The word to find is "YScP". Copy each line of the material that contains it.

Top of DATA FOR REVIEW

ScRhNi2 (P4/mmm)

ScRhNi2 was modelled from ScRhPt2 (P4/mmm) by replacing Pt by Ni.

We optimised the atoms and lattice with plane-wave r2SCAN in our DFT code, keeping the symmetry. For comparison we relaxed it with the hybrid HSE06 (our DFT code) and PBEsol (our DFT code).

Computing times, on virtual CPUs of a shared AMD EPYC server
Method | k-points | One run
r2SCAN (our DFT code) | 10×10×10 | 52 s on 1 CPU
PBEsol (our DFT code) | 10×10×10 | 36 s on 1 CPU
r2SCAN+rVV10 (our DFT code) | 10×10×10 | 43 s on 1 CPU
MS-B86bl (VASP) | 10×10×10 | not given
HSE06 (our DFT code) | 8×8×8 | 38 s on 6 CPUs
PBEsol+DMFT (w2dynamics) | 14×14×14 | not given
One run is the wall time to compute the 4-atom cell from scratch, at fixed geometry with those k-points, plus any analysis of its bands, orbitals and charges, which differs between methods. DMFT's k-points and times are for primitive cells, which can have fewer atoms, and one run covers its bands and all the iterations of its loop.

r2SCAN tends to overstate a metal's moments. HSE06 tends to make a metal's bands too wide and its moments too large, so a GGA is often nearer to measurement. The density of states is a broadened average over interpolated bands, and can be 20% or more from the value at the Fermi level itself. The spins were started parallel, and another order may lie lower.

{"space_group": "P4/mmm (No. 123)", "abc_angstrom": [3.72, 3.72, 3.848], "angles": [90, 90, 90], "sites": [["Sc", "1a", 0, 0, 0], ["Rh", "1c", 0.5, 0.5, 0], ["Ni", "2e", 0, 0.5, 0.5]]}

At 0 K, r2SCAN finds no imaginary vibration at the zone centre, though the machine-learned potential SevenNet-0 finds it unstable, with imaginary vibration in a supercell of 32 atoms (down to 29i cm⁻¹).

Property | r2SCAN | HSE06 | PBEsol
Formation energy (eV/atom) | −0.487 | −0.660 | −0.470
Spin moment per atom (μB) | 0.28 | 0.33 | 0.17
Volume per atom (Å³) | 13.31 | 13.86 | 13.02
Bulk modulus (GPa) | n/a | 143 | 179
Density of states at E_F (states/eV per atom) | 0.69 | 0.22 | 1.10
Shear modulus (GPa) | n/a | n/a | 80

It has no band gap in r2SCAN, and the states at the Fermi level are mainly Ni d and Rh d. It has none in HSE06 either. The machine-learned potential SevenNet-0 disagrees on the shear modulus, giving 40 GPa. LDA in the program VASP disagrees on the spin moment per atom, giving 0.00 μB. Dynamical mean-field theory (PBEsol+DMFT in w2dynamics; U = 8.5 eV and J = 0.93 eV on Ni d; U = 4.5 eV and J = 0.67 eV on Rh d) describes the paramagnet at 600 K. Such results depend on U and J. The paramagnet is a Fermi liquid. It has a mass enhancement of 1.7 and no large unscreened d moment.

AgCoAl3 (P2/m)

This crystal was built from AgCuAl3 (P2/m; itself made from Cu2Al3 by substitution) by replacing Cu by Co.

How was it computed?
Structure relaxed by PBEsol in the program VASP. Relaxed separately: the machine-learned potential MACE-MPA-0.

Computing times, on virtual CPUs of a shared server
Method | k-points | One run
PBEsol (VASP) | 6×8×4 | 4.6 min on 1 CPU
r2SCAN (VASP) | 6×8×4 | 11 min on 2 CPUs
MACE-MPA-0 | n/a | under 1 s on 1 CPU
One run is the wall time to compute the 10-atom cell from scratch, at fixed geometry with those k-points, plus any analysis of its bands, orbitals and charges, which differs between methods.

The density of states is a broadened average over interpolated bands, and can be 20% or more from the value at the Fermi level itself. The properties listed below are for a state with no moment on Co.

What does the calculation predict?
Property | Method and value
Formation energy (eV/atom) | PBEsol gives −0.314, MACE-MPA-0 gives −0.291
Volume per atom (Å³) | PBEsol gives 14.95, MACE-MPA-0 gives 15.34
Bulk modulus (GPa) | MACE-MPA-0 gives 119
Density of states at E_F (states/eV per atom) | PBEsol gives 0.37

It has no band gap in PBEsol, and the states at the Fermi level are mainly Co d. The force field EAM has no result, as it relaxes the parent to another structure.

What is known of its stability?
At 0 K, MACE-MPA-0 finds no imaginary vibration in a supercell of 40 atoms.

Where are the atoms?
{"space_group": "P2/m (No. 10)", "abc_angstrom": [5.041, 4.084, 7.465], "angles": [90, 103.37, 90], "sites": [["Al", "1a", 0, 0, 0], ["Al", "2m", 0.2633, 0, 0.7274], ["Al", "2n", 0.3902, 0.5, 0.1438], ["Al", "1f", 0, 0.5, 0.5], ["Co", "2n", 0.0913, 0.5, 0.834], ["Ag", "2m", 0.2703, 0, 0.3567]]}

Crystal record: Y4ZrSc3P4 (C2/m)

This crystal was built from YScP (I4/mmm) by replacing 25% of the Sc by Zr in an ordered pattern.

Method
We optimised the atoms and lattice with plane-wave r2SCAN, keeping the symmetry. For comparison we relaxed it with PBEsol and the machine-learned potential MACE-MPA-0.

Computing times, on virtual CPUs of a shared AMD EPYC server
Method | k-points | One run
r2SCAN | 6×6×6 | 2.5 min on 1 CPU
PBEsol | 6×6×6 | 79 s on 1 CPU
MACE-MPA-0 | n/a | under 1 s on 1 CPU
One run is the wall time to compute the 12-atom cell from scratch, at fixed geometry with those k-points, plus any analysis of its bands, orbitals and charges, which differs between methods.

The formation energy's elemental references include orthorhombic P. The density of states is a broadened average over interpolated bands, and can be 20% or more from the value at the Fermi level itself.

Structure
data_Y4ZrSc3P4
_symmetry_space_group_name_H-M 'C2/m'
_symmetry_Int_Tables_number 12
_cell_length_a 5.72
_cell_length_b 15.326
_cell_length_c 5.72
_cell_angle_alpha 90
_cell_angle_beta 90.09
_cell_angle_gamma 90
loop_
_atom_site_label
_atom_site_fract_x
_atom_site_fract_y
_atom_site_fract_z
P1 0.2503 0.3716 0.2502
Zr1 0 0.5 0
Sc1 0 0 0.5
Sc2 0 0.5 0.5
Sc3 0 0 0
Y1 0.2517 0.1782 0.2481

Properties
Property | r2SCAN | PBEsol | MACE-MPA-0
Formation energy (eV/atom) | −1.196 | −1.146 | −1.090
Volume per atom (Å³) | 20.89 | 20.07 | 20.71
Bulk modulus (GPa) | n/a | 95 | 84
Density of states within 0.4 eV of E_F (states/eV per atom) | 1.00 | 1.03 | n/a
Shear modulus (GPa) | n/a | 63 | 54
Debye temperature from elasticity (K) | n/a | 436 | 406

It has no band gap in r2SCAN, and the states at the Fermi level are mainly Y d and Sc d.

Stability
At 0 K, r2SCAN finds no imaginary vibration at the zone centre. Its r2SCAN energy of mixing from YScP and YZrP in the I4/mmm structure is +9 meV/atom.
Computed properties of RuRh4Ga5 (P4/mmm)

RuRh4Ga5 was modelled from RuRh4Al5 (P4/mmm) by replacing Al by Ga.

How was it computed?
r2SCAN: meta-GGA DFT (our DFT code), gave the structure
HSE06: hybrid DFT (our DFT code), relaxed for itself
PBEsol: plane-wave DFT (our DFT code), relaxed for itself
SevenNet-0: machine-learned potential, relaxed for itself

Computing times, on virtual CPUs of a shared Intel Xeon server
Method | k-points | One run
r2SCAN (our DFT code) | 10×10×2 | 1.9 min on 1 CPU
r2SCAN (VASP) | 10×10×2 | not given
PBEsol (our DFT code) | 10×10×2 | 72 s on 1 CPU
r2SCAN+rVV10 (our DFT code) | 10×10×2 | 70 s on 1 CPU
HSE06 (our DFT code) | 10×10×2 | 2.8 min on 6 CPUs
HSEsol (our DFT code) | 10×10×2 | 97 s on 6 CPUs
SevenNet-0 | n/a | under 1 s on 1 CPU
One run is the wall time to compute the 10-atom cell from scratch, at fixed geometry with those k-points, plus any analysis of its bands, orbitals and charges, which differs between methods.

HSE06 tends to make a metal's bands too wide and its moments too large, so a GGA is often nearer to measurement. The density of states is a broadened average over interpolated bands, and can be 20% or more from the value at the Fermi level itself.

Where are the atoms?
The crystal is tetragonal (P4/mmm). Its primitive cell in extended XYZ format, in Å:
10
Lattice="3.0057 0 0 0 3.0057 0 0 0 14.956" pbc="T T T"
Ga 1.503 1.503 7.478
Ga 1.503 1.503 1.439
Ga 1.503 1.503 13.517
Ga 1.503 1.503 4.462
Ga 1.503 1.503 10.494
Ru 0 0 0
Rh 0 0 3.012
Rh 0 0 11.944
Rh 0 0 5.987
Rh 0 0 8.969

What does the calculation predict?
Property | Method and value
Formation energy (eV/atom) | r2SCAN gives −0.674, HSE06 gives −0.869, PBEsol gives −0.652, SevenNet-0 gives −0.648
Volume per atom (Å³) | r2SCAN gives 13.51, HSE06 gives 13.45, PBEsol gives 13.40, SevenNet-0 gives 14.08
Bulk modulus (GPa) | HSE06 gives 216, PBEsol gives 215, SevenNet-0 gives 187
Density of states at E_F (states/eV per atom) | r2SCAN gives 0.26, HSE06 gives 0.19, PBEsol gives 0.28
Shear modulus (GPa) | HSE06 gives 96, PBEsol gives 89, SevenNet-0 gives 38
Debye temperature from elasticity (K) | HSE06 gives 421, PBEsol gives 404, SevenNet-0 gives 271

It has no band gap in r2SCAN. It has none in HSE06 or HSEsol either. MS0 in the program VASP has no result, as its relaxation didn't settle in 14 steps.

What is known of its stability?
At 0 K, r2SCAN finds no imaginary vibration at the zone centre.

Bottom of DATA FOR REVIEW

## SOLUTION TO THIS PROBLEM
This crystal was built from YScP (I4/mmm) by replacing 25% of the Sc by Zr in an ordered pattern.
At 0 K, r2SCAN finds no imaginary vibration at the zone centre. Its r2SCAN energy of mixing from YScP and YZrP in the I4/mmm structure is +9 meV/atom.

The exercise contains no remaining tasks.